While this was happening, the U.S. took a number of steps designed to make Iraq believe that Washington did not oppose Iraq’s rehabilitation of its battered army. Assistant Secretary of State John Kelly in early 1990 had privately assured Saddam Hussein that the U.S. believed Iraq was a "force for moderation" and that the U.S. wanted to improve relations.
On 25 July—a day after the U.S. announced joint military exercises in the Gulf with the United Arab Emirates, while Iraqi troops were massing on the Kuwaiti border, and as General Schwarzkopf readied CENTCOM for war against Iraq—Saddam Hussein summoned U.S. Ambassador April Glaspie to his office in what seems to have been a final attempt to clarify Washington’s position on his dispute with Kuwait. Glaspie assured him: "We have no opinion on Arab-Arab conflicts, like your border disagreement with Kuwait. ... [Secretary of State] James Baker has directed our official spokesmen to emphasize this instruction." She said she was expressing official policy. On 24 July, she had received a cable from the State Department explicitly directing her to reiterate that the United States had "no position" on "Arab-Arab" conflicts.
Iraq then invaded Kuwait on 2 August 1990. The Rubicon was crossed. The U.S. frustrated every effort to negotiate an agreement to resolve the Iraqi-Kuwait disputes and Iraqi withdrawal from Kuwait. The U.S., in confident control of the UN Security Council, imposed complete economic sanctions against Iraq on 6 August—Hiroshima Day—and steadily tightened the noose until the assault began nearly six months later. By 16 January 1991, when the bombings started, 540,000 U.S. troops were positioned against Iraq, the vast majority of all the forces, naval and land, arrayed by the so-called UN coalition.
As early as September of 1990, Air Force Chief of Staff Michael Dugan told reporters that, as far as targets went, the "cutting edge would be downtown Baghdad." The Washington Post reported that the list of targets Dugan proposed included Iraqi power grids, roads, railroads, and "perhaps" domestic petroleum production facilities.

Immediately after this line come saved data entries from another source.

DFT results

NaSrLaF6 [#143] by DD-r²SCANH -> calculated widest gap near the Fermi level 12.54 eV, calculated gap between filled and empty levels 12.54 eV
2H β-CuCNS, Zn on the C site, 1 of 8 replaced by HISS (remark: doubtful) -> calculated widest gap near the Fermi level 1.948 eV [expt.: undoped CuCNS (P63mc): band gap = 3.6 eV]
CuBiHfS4 [#74] by HSE06 -> calculated widest gap near the Fermi level 1.180 eV, calculated gap between filled and empty levels 1.180 eV
vacancy-ordered double perovskite Rb2HfCl6 [#225], neutral H in an interstitial position, simulation box of 36 atoms by HSE06 -> calculated widest gap near the Fermi level 4.435 eV, calculated gap between filled and empty levels 0.616 eV, net spin moment of the cell 1 μB, largest spin moment on one atom 0.230 μB
Sc3AuO6 [P-1], neutral Au-on-Sc antisite (6-fold site), 30-atom cell by PBEsol (remark: doubtful) -> calculated widest gap near the Fermi level 1.290 eV
BaBe2ZnB2O6F2 [#147], N on the O site, x_N = 16.7% by B3LYP -> calculated widest gap near the Fermi level 3.147 eV, calculated gap between filled and empty levels 3.147 eV, net spin moment of the cell 1 μB, largest spin moment on one atom 0.589 μB
AlNbO4 [#18] by GW (G0W0@r²SCAN) -> calculated widest gap near the Fermi level 3.970 eV, calculated gap between filled and empty levels 3.970 eV
BaSrHgSn [#216], neutral Hg vacancy, simulation box of 32 atoms by r²SCANh -> calculated widest gap near the Fermi level 0.631 eV, calculated gap between filled and empty levels 0.631 eV
Ba2V3O9 [#4], W on the vanadium site (site 2 of 3), 1 of 6 replaced by PBEsol -> calculated widest gap near the Fermi level 2.199 eV, calculated gap between filled and empty levels 0.000 eV
ThPbI5Br [#9], Ta on the Th site, 1 of 4 replaced by rVV10 (remark: doubtful) -> calculated widest gap near the Fermi level 1.216 eV
YScO3 [#148], neutral F in an interstitial position, simulation box of 40 atoms by r²SCAN+rVV10 -> calculated widest gap near the Fermi level 3.318 eV, calculated gap between filled and empty levels 1.487 eV [expt.: YScO3 (amorphous): band gap = 6.0 eV (film)]
YScAl2N4 [#160], Pb on the Y site, 1 of 4 replaced by DD-PBE0 (remark: doubtful: the moment doesn't fit the electron count, so bands are partly filled on this k-mesh) -> calculated widest gap near the Fermi level 0.401 eV, calculated gap between filled and empty levels 0.000 eV, net spin moment of the cell 0.750 μB, largest spin moment on one atom 0.127 μB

Calculated properties

1. La2NiPt (Amm2): r2SCAN width of the hyperbolic region 0.00 eV, mean interband ε″ (800–2500 nm) 20
2. ScZnGaSn (Pmmm): r2SCAN width of the hyperbolic region 0.00 eV, mean interband ε″ (800–2500 nm) 33
3. La6As2P3S (C2/m): r2SCAN+rVV10 width of the hyperbolic region 0.00 eV, mean interband ε″ (800–2500 nm) 1.2
4. SrIrGa (P-6m2): r2SCAN width of the hyperbolic region 0.00 eV, mean interband ε″ (800–2500 nm) 21
5. Au2Zn3Sn2 (P63/mmc): r2SCAN width of the hyperbolic region 0.00 eV, mean interband ε″ (800–2500 nm) 48
6. Sr2Mg6Ag3 (P-62m): r2SCAN width of the hyperbolic region 0.00 eV, mean interband ε″ (800–2500 nm) 35
7. ScHfIrGa (P4mm): r2SCAN width of the hyperbolic region 0.00 eV, mean interband ε″ (800–2500 nm) 30
8. Ba2CaPd4Sn3 (P-4m2): r2SCAN width of the hyperbolic region 0.00 eV, mean interband ε″ (800–2500 nm) 31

Within days of that statement, Dugan was fired. Secretary of Defense Dick Cheney called his statements "inappropriate," but the real reason for his firing was that Dugan jeopardized both domestic and international support for military action against Iraq. President Bush had been insisting that the U.S. military buildup in Saudi Arabia was strictly defensive, but Dugan’s statements revealed that Washington was not only planning an offensive, but would target civilians. In late January 1991, after two weeks of bombing, the London Times observed that allied attacks were closely following Dugan’s description, "with the liberation of Kuwait as only part of the overall plan."